▶ **EXERCISE**
For this exercise, reproduce the entries below exactly, but only from the line containing "functional: r2SCAN+rVV10" through the line containing "harmonic mean of the directional hole effective masses: 0.920", both included.

*** RECORDS SHOWN Section Begins ***

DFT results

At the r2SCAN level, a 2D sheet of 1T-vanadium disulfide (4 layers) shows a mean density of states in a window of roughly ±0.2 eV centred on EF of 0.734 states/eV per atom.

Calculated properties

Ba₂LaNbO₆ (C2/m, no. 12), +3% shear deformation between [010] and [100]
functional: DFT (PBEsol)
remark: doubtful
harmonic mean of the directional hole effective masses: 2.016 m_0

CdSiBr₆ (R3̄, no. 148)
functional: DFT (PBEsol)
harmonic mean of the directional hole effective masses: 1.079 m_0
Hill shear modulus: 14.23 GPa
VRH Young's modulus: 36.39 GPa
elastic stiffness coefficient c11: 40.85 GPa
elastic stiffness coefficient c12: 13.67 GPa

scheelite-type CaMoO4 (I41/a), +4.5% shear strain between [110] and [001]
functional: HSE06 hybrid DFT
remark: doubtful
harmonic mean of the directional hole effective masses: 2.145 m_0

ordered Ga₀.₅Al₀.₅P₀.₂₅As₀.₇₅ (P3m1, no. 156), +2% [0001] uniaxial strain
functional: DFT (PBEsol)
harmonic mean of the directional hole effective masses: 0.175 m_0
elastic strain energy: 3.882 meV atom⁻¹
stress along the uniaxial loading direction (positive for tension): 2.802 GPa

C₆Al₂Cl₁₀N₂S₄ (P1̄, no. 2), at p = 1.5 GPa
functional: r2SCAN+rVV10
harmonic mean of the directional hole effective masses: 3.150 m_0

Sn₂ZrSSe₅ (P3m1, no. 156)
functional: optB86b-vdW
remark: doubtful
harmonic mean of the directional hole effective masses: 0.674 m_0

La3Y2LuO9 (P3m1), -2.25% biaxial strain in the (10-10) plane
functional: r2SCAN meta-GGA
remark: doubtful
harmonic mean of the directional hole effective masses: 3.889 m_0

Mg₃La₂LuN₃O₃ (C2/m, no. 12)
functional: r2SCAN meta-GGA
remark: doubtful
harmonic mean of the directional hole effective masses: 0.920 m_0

*** RECORDS SHOWN Section Ends ***
*** RECORDS SHOWN Section Begins ***

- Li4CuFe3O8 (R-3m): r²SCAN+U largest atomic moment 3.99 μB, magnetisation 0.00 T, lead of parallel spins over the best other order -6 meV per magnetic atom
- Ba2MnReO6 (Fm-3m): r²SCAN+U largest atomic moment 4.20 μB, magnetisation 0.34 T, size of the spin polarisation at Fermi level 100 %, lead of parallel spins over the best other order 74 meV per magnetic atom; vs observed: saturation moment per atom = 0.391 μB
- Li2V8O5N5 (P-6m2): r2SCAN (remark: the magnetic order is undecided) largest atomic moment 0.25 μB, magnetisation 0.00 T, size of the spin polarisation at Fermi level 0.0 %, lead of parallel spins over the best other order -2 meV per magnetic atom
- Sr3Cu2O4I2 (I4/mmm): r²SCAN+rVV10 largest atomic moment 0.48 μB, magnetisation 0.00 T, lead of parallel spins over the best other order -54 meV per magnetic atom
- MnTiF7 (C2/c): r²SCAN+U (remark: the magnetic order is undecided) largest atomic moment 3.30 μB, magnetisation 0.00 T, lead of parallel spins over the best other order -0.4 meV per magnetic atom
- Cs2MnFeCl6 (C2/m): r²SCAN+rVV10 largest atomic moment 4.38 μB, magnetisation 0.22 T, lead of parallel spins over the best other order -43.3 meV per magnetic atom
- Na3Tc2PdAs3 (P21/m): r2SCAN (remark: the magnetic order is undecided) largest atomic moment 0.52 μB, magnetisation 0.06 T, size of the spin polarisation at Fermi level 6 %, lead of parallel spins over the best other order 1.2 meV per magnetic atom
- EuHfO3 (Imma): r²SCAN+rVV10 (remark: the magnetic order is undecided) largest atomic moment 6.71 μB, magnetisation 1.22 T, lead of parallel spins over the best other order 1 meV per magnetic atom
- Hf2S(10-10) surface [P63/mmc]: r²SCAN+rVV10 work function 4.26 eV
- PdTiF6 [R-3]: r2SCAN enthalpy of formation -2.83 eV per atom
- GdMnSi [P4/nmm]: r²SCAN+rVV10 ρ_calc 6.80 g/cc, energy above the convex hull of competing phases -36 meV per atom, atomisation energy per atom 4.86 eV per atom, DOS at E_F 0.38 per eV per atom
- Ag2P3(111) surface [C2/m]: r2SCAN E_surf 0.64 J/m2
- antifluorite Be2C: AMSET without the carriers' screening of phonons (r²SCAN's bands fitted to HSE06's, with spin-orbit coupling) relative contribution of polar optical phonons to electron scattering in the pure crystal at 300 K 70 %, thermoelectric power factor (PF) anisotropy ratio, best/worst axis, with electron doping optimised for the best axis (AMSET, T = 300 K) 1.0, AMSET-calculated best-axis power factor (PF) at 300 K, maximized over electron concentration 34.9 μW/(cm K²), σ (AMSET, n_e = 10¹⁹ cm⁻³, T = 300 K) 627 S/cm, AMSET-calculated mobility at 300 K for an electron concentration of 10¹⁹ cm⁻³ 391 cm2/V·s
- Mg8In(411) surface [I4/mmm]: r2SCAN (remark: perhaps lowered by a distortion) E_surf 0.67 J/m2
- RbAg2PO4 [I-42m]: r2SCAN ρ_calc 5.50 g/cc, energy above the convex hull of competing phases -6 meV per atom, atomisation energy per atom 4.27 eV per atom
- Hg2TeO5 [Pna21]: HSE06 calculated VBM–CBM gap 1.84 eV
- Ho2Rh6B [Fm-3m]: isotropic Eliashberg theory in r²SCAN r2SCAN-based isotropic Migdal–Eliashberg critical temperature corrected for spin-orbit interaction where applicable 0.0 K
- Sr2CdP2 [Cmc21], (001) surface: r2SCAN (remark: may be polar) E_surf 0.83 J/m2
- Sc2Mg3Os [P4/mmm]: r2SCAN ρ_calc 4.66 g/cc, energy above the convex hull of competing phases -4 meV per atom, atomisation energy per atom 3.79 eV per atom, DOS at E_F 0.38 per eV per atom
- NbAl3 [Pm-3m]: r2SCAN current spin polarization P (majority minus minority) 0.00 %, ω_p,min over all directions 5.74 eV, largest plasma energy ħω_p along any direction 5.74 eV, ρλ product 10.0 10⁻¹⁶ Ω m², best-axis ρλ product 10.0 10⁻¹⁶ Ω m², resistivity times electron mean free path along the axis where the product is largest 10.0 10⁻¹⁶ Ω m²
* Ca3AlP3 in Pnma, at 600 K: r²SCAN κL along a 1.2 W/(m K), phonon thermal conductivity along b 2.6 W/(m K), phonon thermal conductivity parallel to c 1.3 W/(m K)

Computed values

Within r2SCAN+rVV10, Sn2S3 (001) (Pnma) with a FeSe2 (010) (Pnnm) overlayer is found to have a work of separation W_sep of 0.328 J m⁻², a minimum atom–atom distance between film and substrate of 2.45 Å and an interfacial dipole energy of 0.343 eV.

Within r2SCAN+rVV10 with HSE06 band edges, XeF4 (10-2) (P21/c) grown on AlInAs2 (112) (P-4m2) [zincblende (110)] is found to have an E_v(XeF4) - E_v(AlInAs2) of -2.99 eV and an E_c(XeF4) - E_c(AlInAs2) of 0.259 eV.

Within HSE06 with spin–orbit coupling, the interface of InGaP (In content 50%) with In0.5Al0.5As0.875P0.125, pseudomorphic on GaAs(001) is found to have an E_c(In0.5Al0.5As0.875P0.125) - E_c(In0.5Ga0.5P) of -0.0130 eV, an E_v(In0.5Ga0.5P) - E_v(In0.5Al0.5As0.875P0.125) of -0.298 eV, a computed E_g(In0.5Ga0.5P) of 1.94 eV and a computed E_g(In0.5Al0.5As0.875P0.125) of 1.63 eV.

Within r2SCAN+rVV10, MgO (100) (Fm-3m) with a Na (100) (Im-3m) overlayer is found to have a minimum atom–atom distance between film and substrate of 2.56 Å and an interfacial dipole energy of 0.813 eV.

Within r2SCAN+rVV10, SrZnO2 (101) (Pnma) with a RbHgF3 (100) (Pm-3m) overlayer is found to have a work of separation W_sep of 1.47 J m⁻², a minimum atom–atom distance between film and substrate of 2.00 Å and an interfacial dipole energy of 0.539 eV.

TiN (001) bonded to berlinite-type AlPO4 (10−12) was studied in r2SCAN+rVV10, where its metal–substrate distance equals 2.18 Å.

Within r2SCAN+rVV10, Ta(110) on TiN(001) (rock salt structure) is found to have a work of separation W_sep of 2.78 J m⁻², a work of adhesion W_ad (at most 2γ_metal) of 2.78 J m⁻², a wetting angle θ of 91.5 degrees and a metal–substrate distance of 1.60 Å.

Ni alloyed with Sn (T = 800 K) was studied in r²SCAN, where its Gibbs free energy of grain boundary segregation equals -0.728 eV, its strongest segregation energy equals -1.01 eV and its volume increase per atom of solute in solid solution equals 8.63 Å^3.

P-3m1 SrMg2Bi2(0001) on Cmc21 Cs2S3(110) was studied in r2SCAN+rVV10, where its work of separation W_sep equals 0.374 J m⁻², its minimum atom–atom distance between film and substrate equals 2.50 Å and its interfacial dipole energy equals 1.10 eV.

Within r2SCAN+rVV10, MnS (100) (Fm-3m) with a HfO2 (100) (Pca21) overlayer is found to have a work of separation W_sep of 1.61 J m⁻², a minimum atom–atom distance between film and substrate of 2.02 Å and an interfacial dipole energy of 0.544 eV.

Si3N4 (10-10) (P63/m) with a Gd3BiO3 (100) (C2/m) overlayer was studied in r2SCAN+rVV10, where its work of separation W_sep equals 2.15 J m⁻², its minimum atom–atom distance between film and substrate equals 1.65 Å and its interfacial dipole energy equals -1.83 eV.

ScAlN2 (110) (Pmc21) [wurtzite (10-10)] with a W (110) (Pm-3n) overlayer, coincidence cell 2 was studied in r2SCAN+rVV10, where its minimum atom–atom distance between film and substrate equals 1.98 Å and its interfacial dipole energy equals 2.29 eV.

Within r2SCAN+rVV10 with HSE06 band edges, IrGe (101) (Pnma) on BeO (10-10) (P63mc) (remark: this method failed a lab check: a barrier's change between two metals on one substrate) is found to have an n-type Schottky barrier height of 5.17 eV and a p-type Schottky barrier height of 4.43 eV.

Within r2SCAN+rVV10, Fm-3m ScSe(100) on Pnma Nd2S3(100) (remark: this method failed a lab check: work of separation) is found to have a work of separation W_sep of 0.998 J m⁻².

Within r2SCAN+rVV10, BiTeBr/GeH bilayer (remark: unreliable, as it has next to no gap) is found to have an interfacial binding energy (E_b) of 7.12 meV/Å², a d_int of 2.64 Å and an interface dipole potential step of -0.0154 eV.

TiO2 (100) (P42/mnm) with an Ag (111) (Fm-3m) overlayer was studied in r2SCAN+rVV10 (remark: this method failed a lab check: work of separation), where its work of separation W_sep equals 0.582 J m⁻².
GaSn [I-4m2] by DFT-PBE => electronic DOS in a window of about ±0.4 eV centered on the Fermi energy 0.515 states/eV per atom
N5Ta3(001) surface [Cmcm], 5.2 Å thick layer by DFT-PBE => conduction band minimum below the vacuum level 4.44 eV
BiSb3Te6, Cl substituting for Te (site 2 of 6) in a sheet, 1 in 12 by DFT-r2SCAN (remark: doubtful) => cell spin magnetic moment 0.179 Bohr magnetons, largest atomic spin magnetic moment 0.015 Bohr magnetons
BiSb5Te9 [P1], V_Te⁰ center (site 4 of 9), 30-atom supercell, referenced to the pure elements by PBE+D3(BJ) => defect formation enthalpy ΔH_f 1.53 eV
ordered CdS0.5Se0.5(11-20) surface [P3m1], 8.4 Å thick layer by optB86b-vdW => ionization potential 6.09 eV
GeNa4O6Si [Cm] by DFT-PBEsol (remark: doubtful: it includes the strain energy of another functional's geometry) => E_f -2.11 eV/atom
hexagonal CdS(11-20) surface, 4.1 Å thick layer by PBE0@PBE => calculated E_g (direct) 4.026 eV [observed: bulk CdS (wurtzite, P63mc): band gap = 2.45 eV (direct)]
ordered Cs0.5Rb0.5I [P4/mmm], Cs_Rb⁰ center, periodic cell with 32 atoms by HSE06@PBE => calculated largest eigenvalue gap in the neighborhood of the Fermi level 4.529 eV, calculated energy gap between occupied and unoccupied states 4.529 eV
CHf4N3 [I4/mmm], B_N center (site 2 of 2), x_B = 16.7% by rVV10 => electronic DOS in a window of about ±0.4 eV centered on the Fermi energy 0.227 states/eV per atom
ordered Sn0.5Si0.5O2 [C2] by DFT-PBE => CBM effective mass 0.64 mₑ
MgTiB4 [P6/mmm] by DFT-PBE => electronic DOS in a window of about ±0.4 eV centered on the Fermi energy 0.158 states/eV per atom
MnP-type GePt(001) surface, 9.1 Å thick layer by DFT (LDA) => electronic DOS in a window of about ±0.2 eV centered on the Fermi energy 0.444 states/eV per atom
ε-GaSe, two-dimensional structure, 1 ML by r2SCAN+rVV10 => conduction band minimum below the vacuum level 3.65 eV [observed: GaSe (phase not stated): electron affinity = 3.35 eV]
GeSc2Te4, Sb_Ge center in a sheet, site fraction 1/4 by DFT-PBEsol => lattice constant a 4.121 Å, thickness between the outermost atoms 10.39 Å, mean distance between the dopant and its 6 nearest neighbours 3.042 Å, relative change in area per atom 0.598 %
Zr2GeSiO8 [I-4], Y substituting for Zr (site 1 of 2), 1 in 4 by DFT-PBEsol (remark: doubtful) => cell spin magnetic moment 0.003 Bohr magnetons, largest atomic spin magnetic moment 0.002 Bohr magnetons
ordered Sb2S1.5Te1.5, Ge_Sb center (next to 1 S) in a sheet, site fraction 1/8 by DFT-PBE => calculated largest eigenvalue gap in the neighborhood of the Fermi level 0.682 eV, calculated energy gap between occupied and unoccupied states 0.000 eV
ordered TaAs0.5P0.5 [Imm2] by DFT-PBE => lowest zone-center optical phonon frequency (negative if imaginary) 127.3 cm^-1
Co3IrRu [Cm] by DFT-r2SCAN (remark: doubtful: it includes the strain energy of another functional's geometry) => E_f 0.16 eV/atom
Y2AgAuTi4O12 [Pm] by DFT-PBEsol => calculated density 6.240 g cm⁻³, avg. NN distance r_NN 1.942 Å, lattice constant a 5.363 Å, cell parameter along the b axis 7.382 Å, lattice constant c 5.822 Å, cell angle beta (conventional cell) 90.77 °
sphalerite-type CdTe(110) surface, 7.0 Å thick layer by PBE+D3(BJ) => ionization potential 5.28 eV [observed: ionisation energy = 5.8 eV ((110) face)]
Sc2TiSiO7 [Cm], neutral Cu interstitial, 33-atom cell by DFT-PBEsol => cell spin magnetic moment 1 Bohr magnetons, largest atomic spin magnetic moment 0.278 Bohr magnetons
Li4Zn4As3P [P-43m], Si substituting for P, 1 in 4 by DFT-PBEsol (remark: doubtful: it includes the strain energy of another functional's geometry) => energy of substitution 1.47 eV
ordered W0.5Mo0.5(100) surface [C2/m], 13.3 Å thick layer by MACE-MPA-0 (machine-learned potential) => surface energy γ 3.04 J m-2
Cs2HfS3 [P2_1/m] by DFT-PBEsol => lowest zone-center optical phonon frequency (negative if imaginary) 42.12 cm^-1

*** RECORDS SHOWN Section Ends ***

▶ **TASK ANSWER**
functional: r2SCAN+rVV10
harmonic mean of the directional hole effective masses: 3.150 m_0

Sn₂ZrSSe₅ (P3m1, no. 156)
functional: optB86b-vdW
remark: doubtful
harmonic mean of the directional hole effective masses: 0.674 m_0

La3Y2LuO9 (P3m1), -2.25% biaxial strain in the (10-10) plane
functional: r2SCAN meta-GGA
remark: doubtful
harmonic mean of the directional hole effective masses: 3.889 m_0

Mg₃La₂LuN₃O₃ (C2/m, no. 12)
functional: r2SCAN meta-GGA
remark: doubtful
harmonic mean of the directional hole effective masses: 0.920 m_0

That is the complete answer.